The Rev. Charles Thomson who was admitted to the charge of Wick Old Parish Church on the 17th September 1840 was of the Evangelical Party of the church and arrived in turbulent times in the national church, which ended in the Disruption of 1843. In its simplest form, the Heritors of the Kirk, the landed gentry, had the say on who should or should not be the minister and could actually pick a minister without reference to the people, and install him into the charge. The people regarded this as intrusion, and rebelled, saying, no more, we will choose our own ministers, we want out of the established Kirk we want a Free Kirk.
The culmination of this was a huge meeting or Convocation in Edinburgh in November of 1842, where all in favour of "going out" would sign the resolution, they would then return to their Kirks and lead their people out. In the case of Wick it was a wee bit different. The Rev Thomas Brown D.D. in his book, Annals of the Disruption, which was published in 1890, writes;
"There were cases indeed, in which the people went beyond their ministers in their zeal for the cause."

As the crisis approached, he felt considerable perplexity, and, on returning from the Convocation, he gathered his people together on the 28th November in order to explain, which he did at some length, the reasons why he had NOT seen it his duty to sign the resolutions. (To leave the established Church) During his address the congregation sat looking at each other, much astonished, and after the meeting had been dismissed, the people, on the motion of Mr Davidson, Banker, sat still, elected a chairman, and asked Mr Thompson to listen to the proceedings. They went on to express their views, with much personal respect to their pastor, but in direct opposition to the sentiments of his address. It was then proposed that solemn thanks should be offered up to God, for the grace which had been vouchsafed to the 350 members of the convocation who had bound themselves to "go out" and this was done in a most impressive manner by Mr Donald George.
continued below.

Rev Charles Thomson
Rev William Lillie
The graves of William Lillie and Charles Thomson side by side in the Kirkyard
The Reverends Thomson
and Lillie, former ministers of Wick Old Parish Church

At a second meeting held shortly after, they formally adopted the Convocation resolutions, and the result was that Mr Thomson saw it to be his duty to go along with his people, a resolution that was received with much satisfaction,"  So it was, that in the case of Wick Parish Church, it was the people, who led the minister out."
The story is told that at the first meeting after the exit Mr. Thompson said to his church officer "well I'm glad to see that you have come out with us," to which the beadle replied "'deed aye sir an' if ye go back, I'll go wi' ye!"

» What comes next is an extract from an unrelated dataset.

hybrid DFT (HSE06) predicts that the (11-20) surface of Ta4GaGeC2 (space group P-6m2) (6.3 Å film) has a theoretical bandgap energy of 0.00 eV. vdW-DF3-opt2 gives MgGa12 (space group Im-3) a density of states within about 0.4 eV of the Fermi energy of 0.405 states/eV per atom. r²SCAN+SOC gives TaVCuPtPd12 (space group Immm) (remark: doubtful: it includes the strain energy of another functional's geometry) a ΔH$_{mix}$ relative to V$_2$CuPtPd$_{12}$ (I4/mmm) and Ta$_2$CuPtPd$_{12}$ (I4/mmm) of 1.393 meV/atom. MACE-MPA-0 (machine-learned potential) gives AlTiBr$_5$Cl (space group P1, no. 1) an elastic Debye temperature θ$_D$ of 251.9 K. r²SCAN+D3(BJ)-ATM predicts that the (11-20) surface of RbCaCO3F (space group P-6m2) (10.2 Å film) has a valence band maximum below the vacuum level of 5.80 eV. DFT (r2SCAN) predicts that O substituting for N (site 4 of 4) in Zr8N7 (space group C2/m) (1 in 14) has a length of lattice vector a of 11.24 angstrom, a b of 6.486 angstrom, a unit cell dimension c of 5.623 angstrom, an average distance from the impurity site to the 6 nearest atoms of 2.321 angstrom and a volume change per atom of -0.090 %. DFT (r2SCAN) gives a (100) slab of Ga$_2$AgRh$_2$ (space group P4/mbm, no. 127) (7.1 Å film) a density of states within about 0.2 eV of the Fermi energy of 0.493 states/eV per atom. hybrid DFT (HSE06) predicts that a (0001) slab of Sn$_2$V (space group P6$_2$22, no. 180) (4.9 Å film) (remark: doubtful) has a density of states within about 0.2 eV of the Fermi energy of 0.442 states/eV per atom. r²SCAN+D3(BJ) predicts that a sheet of NbTi2Sn2S10 (space group C2/m) (1 layer) has a density of states within about 0.2 eV of the Fermi energy of 0.163 states/eV per atom. r²SCAN+D3(BJ) predicts that a two-dimensional (2D) nanosheet of HfSeTe (space group P2$_1$/m, no. 11) (2 layers) has a ⟨d$_{NN}$⟩ of 2.730 angstrom, a thickness d from the bottommost to the topmost atom of 10.22 angstrom and an average spacing between neighboring layers of 6.656 angstrom. r²SCAN+SOC gives a Cd atom occupying an In lattice site (CdIn) in Al$_4$InIr$_5$ (space group P4/mmm, no. 123) (1 in 4) (remark: doubtful: it includes the strain energy of another functional's geometry) a substitutional energy of 0.19 eV. r²SCAN+D3(BJ) predicts that a sheet of CrTe2I (space group C2/m) (2 layers) has an electron affinity χ of 4.50 eV. vdW-DF3-opt1 gives Co$_2$SrN$_2$ (space group I4/mcm, no. 140) a cell volume per atom of 14.7 Å³ per atom. r²SCAN+D3(BJ)-ATM gives the (010) surface of AgCu3Au4Sn4 (space group C2/m) (6.5 Å film) (remark: doubtful: the k-mesh, or the interpolation on it, may be too coarse) a density of states within about 0.2 eV of the Fermi energy of 0.278 states/eV per atom. AM05 predicts that Sn substituting for Si in WTi2C2Si (space group P63/mmc) (1 in 8) has a density of states within about 0.4 eV of the Fermi energy of 0.483 states/eV per atom. r²SCAN+SOC gives a neutral N vacancy defect (VN) in niobium nitride (NbN) (space group P$\bar{6}$2m, no. 189) (36-atom cell) a density of states within about 0.4 eV of the Fermi energy of 0.230 states/eV per atom. DFT (r2SCAN) gives a (001) slab of Ir$_2$Lu$_5$ (space group C2/c, no. 15) (10.4 Å film) a surface energy per unit area of 1.42 J/m^2. hybrid DFT (HSE06) gives a (11$\bar{2}$0) slab of AlFeCu$_2$O$_4$ (space group P$\bar{3}$m1, no. 164) (7.0 Å film) a theoretical bandgap energy of 1.47 eV. DFT (r2SCAN) predicts that VMn2Co (space group Fm-3m) (remark: doubtful) has a net spin moment of 1.21 μ_B/atom. WC predicts that Se substituting for Br (next to 2 Tl) in Cs2Tl3Br5 (space group C2/m) (1 in 15) has a net spin magnetic moment per cell of 1 μ_B and a maximum site-projected spin moment of 0.353 μ_B. hybrid DFT (HSE06) gives Nb$_4$Sr$_3$Ba$_2$O$_{15}$ (space group P3m1, no. 156) (remark: doubtful: the cell and its end members may not have kept one structure) a ΔH$_{mix}$ relative to Ba$_5$Nb$_4$O$_{15}$ (P$\bar{3}$m1) and Sr$_5$Nb$_4$O$_{15}$ (P$\bar{3}$m1) of 3.853 meV/atom. HISS predicts that Hf5TiRh8In2 (space group P2/m) has a density of states within about 0.4 eV of the Fermi energy of 0.450 states/eV per atom. DFT (PBEsol) gives AlTiLa$_3$S$_7$ (space group P6$_3$, no. 173) a formation energy from the elements of -1.90 eV atom⁻¹. DFT (LDA) gives MgIrZn2 (space group I4/mmm) (remark: doubtful: it includes the strain energy of another functional's geometry) a formation energy from the elements of -0.30 eV atom⁻¹.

Rev William Lillie was inducted to this charge on 14th February 1844, a very short vacancy indeed. He came to us from Ellon where he was a licensed preacher, teacher of the parish school and actuary for the Ellon Bank which in his time was the bank with the highest deposits of any rural bank. While there he married a Miss Milne, daughter of a prominent local family. When Wick became vacant there was a large list of applicants but Mr. Lillie was chosen and approved by the patron Sir George Dunbar. The call was signed by only 80 people showing how far the disruption had eroded the congregation. Mr. Lillie immersed himself in the affairs of the town gradually winning people back to the Kirk. He had brought his own Precentor with him to Wick, a Mr. Shepherd who worked as courthouse keeper but was a weaver to trade. The pulpit of the Kirk in those days was a large octagonal affair reached by a set of steep steps, immediately in front of this sat Mr. Shepherd, with the choir in front of him in a square box or Lateran. This gentleman was responsible for introducing the first trained choir into our Kirk. The building itself was unheated, the pews were all straight backed and the light was provided by the windows and oil lamps. During the early years of his ministry he had many fiery debates with his predecessor but as the years went on they became friendly and often working together. In April of 1875 Mr. Lillie was over on the west side of the county in his capacity of school examiner and he received a severe soaking and he caught pneumonia, later that year he felt well enough to move to his daughters house in Lybster with the intention of going on to Strathpeffer to convalesce but it was not to be and he passed away on Friday 1st October 1875 and now he and Mr. Thompson lie side by side in the Old Kirkyard.